→ **EXERCISE REQUIREMENTS**: Only the lines below between the ones containing "WC run on BTaO4" and "r2SCAN meta-GGA run on TlMgO6I", inclusive, are to be reproduced, each exactly as it stands.

=== Begin Enclosure ===

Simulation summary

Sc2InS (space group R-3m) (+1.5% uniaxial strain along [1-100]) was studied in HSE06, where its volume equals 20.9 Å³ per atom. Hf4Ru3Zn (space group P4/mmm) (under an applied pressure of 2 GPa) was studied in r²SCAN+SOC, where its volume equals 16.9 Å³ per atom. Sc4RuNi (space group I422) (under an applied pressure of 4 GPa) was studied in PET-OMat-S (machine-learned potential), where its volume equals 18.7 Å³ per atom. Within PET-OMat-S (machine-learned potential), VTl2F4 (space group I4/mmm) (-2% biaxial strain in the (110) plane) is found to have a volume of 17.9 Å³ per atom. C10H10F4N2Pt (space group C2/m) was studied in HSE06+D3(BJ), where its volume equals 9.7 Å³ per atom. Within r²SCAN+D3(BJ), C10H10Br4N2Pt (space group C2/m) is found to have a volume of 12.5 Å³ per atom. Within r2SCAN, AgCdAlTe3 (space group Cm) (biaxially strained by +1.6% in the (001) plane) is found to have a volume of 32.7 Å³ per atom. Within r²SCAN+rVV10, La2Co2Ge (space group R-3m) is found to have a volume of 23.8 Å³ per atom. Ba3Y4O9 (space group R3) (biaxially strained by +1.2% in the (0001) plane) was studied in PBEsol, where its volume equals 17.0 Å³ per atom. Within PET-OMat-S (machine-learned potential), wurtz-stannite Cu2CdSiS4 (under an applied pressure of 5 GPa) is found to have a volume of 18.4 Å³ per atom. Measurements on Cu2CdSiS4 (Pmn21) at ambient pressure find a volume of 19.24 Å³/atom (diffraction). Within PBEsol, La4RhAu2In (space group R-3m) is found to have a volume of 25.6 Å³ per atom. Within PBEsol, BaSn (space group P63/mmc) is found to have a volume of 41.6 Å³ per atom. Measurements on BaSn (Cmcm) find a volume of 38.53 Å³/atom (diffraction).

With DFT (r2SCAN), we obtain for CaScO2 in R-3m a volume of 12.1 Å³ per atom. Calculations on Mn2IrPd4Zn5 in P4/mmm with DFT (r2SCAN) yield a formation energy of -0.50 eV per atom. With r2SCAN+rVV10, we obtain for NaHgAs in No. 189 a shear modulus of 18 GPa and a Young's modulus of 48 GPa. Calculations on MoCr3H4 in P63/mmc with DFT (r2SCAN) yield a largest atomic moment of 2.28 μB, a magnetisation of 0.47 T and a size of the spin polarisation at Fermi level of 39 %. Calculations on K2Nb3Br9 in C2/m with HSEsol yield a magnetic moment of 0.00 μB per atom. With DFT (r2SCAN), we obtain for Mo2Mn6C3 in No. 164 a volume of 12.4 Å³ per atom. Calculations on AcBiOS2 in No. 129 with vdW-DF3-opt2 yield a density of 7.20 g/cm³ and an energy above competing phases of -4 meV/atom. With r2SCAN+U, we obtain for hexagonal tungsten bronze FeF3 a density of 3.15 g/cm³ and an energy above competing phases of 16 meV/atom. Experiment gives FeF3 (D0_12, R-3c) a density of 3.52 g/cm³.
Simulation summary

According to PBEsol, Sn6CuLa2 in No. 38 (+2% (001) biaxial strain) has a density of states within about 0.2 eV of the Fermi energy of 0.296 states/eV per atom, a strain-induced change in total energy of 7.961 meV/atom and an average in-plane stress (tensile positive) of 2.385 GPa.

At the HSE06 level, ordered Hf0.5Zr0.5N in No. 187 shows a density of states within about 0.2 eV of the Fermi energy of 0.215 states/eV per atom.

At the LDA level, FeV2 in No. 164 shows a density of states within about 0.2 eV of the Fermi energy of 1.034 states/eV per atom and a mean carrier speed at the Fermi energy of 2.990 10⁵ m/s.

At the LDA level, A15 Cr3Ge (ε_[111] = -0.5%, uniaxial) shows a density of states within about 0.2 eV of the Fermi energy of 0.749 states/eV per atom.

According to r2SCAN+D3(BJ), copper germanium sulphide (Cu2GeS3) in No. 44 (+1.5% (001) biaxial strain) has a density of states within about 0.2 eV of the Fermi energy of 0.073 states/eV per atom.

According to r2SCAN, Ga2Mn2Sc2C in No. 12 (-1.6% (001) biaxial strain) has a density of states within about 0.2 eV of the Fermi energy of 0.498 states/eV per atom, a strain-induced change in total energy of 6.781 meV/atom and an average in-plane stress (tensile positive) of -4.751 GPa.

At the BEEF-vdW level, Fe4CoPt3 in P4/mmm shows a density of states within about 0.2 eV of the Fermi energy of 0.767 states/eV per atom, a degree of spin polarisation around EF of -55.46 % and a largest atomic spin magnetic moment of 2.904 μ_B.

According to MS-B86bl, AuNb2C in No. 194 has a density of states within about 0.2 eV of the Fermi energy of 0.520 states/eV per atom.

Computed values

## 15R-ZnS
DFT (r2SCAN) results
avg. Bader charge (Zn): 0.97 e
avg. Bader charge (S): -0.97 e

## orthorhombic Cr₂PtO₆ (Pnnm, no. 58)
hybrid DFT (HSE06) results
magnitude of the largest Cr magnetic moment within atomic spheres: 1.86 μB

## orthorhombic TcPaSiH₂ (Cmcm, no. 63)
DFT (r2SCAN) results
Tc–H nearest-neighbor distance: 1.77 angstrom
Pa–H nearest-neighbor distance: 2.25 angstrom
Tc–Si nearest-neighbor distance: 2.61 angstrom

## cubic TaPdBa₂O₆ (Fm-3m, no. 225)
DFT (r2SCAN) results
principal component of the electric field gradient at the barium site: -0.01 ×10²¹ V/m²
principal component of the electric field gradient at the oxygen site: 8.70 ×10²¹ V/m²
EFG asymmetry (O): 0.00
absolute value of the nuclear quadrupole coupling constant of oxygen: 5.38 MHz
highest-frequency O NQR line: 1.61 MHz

=== End Enclosure ===
=== Begin Enclosure ===

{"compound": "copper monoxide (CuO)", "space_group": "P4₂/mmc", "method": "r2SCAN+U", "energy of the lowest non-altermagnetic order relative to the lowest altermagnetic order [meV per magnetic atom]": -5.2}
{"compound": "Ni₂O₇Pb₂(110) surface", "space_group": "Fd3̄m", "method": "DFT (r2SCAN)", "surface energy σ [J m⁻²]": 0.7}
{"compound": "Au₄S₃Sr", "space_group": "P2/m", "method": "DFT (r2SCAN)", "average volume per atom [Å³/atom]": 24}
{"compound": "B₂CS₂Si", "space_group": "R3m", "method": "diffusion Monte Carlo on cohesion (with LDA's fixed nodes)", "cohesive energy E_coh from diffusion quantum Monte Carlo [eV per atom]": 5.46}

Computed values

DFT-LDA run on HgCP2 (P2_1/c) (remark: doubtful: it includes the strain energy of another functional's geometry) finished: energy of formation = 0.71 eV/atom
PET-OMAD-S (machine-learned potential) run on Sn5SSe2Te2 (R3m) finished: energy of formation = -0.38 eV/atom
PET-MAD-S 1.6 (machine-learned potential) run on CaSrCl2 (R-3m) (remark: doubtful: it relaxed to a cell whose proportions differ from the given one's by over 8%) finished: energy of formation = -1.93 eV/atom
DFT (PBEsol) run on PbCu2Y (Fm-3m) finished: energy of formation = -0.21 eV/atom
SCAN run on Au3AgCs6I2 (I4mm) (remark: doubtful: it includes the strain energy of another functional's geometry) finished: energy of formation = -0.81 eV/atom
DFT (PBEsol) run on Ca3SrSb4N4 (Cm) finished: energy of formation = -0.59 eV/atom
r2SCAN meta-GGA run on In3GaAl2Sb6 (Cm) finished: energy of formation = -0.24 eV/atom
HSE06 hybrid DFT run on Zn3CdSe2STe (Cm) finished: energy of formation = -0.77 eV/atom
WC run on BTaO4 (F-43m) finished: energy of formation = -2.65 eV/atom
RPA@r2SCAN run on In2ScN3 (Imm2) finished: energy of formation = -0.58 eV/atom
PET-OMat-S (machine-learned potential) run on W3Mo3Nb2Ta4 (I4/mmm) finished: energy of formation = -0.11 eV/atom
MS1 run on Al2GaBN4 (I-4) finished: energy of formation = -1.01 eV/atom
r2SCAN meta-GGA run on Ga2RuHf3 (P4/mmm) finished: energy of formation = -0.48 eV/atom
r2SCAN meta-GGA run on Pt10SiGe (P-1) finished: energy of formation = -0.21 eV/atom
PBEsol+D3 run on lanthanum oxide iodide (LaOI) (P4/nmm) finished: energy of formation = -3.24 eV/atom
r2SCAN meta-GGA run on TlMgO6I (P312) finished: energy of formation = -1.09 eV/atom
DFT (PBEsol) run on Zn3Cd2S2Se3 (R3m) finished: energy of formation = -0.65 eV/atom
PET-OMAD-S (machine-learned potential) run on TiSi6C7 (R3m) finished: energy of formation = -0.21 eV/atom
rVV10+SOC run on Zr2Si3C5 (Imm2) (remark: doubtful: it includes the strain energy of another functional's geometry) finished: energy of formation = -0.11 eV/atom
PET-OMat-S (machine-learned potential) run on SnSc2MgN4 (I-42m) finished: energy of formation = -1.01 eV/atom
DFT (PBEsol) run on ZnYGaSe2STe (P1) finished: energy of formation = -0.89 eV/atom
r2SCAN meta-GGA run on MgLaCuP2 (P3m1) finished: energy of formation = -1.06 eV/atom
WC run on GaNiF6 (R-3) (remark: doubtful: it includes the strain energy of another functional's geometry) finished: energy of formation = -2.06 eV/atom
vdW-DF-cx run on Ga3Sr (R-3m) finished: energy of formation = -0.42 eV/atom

=== End Enclosure ===
=== Begin Enclosure ===

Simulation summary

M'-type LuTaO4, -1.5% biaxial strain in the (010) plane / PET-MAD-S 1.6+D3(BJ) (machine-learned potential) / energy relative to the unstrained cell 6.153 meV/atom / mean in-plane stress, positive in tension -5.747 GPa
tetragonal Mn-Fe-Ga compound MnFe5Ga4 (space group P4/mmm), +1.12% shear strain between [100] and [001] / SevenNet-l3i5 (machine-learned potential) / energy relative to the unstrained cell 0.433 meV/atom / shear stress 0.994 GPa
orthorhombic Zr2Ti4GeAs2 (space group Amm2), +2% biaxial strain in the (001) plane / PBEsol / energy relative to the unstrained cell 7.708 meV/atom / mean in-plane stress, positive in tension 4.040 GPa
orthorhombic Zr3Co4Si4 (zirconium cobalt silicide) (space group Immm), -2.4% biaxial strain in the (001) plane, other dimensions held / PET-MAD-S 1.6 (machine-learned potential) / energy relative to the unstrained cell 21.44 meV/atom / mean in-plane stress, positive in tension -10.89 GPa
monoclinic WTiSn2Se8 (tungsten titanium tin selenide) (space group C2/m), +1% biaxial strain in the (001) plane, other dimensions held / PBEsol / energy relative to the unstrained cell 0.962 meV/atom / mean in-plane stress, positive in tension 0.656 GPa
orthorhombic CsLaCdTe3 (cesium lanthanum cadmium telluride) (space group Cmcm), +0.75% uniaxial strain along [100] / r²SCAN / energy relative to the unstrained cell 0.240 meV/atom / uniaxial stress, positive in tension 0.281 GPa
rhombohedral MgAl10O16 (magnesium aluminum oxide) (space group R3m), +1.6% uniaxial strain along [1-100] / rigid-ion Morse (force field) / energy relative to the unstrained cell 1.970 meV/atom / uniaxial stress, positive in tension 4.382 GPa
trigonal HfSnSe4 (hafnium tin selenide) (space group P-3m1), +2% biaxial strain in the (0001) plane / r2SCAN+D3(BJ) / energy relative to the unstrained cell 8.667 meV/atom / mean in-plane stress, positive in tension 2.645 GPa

=== End Enclosure ===

→ **WRITTEN SOLUTION**:
WC run on BTaO4 (F-43m) finished: energy of formation = -2.65 eV/atom
RPA@r2SCAN run on In2ScN3 (Imm2) finished: energy of formation = -0.58 eV/atom
PET-OMat-S (machine-learned potential) run on W3Mo3Nb2Ta4 (I4/mmm) finished: energy of formation = -0.11 eV/atom
MS1 run on Al2GaBN4 (I-4) finished: energy of formation = -1.01 eV/atom
r2SCAN meta-GGA run on Ga2RuHf3 (P4/mmm) finished: energy of formation = -0.48 eV/atom
r2SCAN meta-GGA run on Pt10SiGe (P-1) finished: energy of formation = -0.21 eV/atom
PBEsol+D3 run on lanthanum oxide iodide (LaOI) (P4/nmm) finished: energy of formation = -3.24 eV/atom
r2SCAN meta-GGA run on TlMgO6I (P312) finished: energy of formation = -1.09 eV/atom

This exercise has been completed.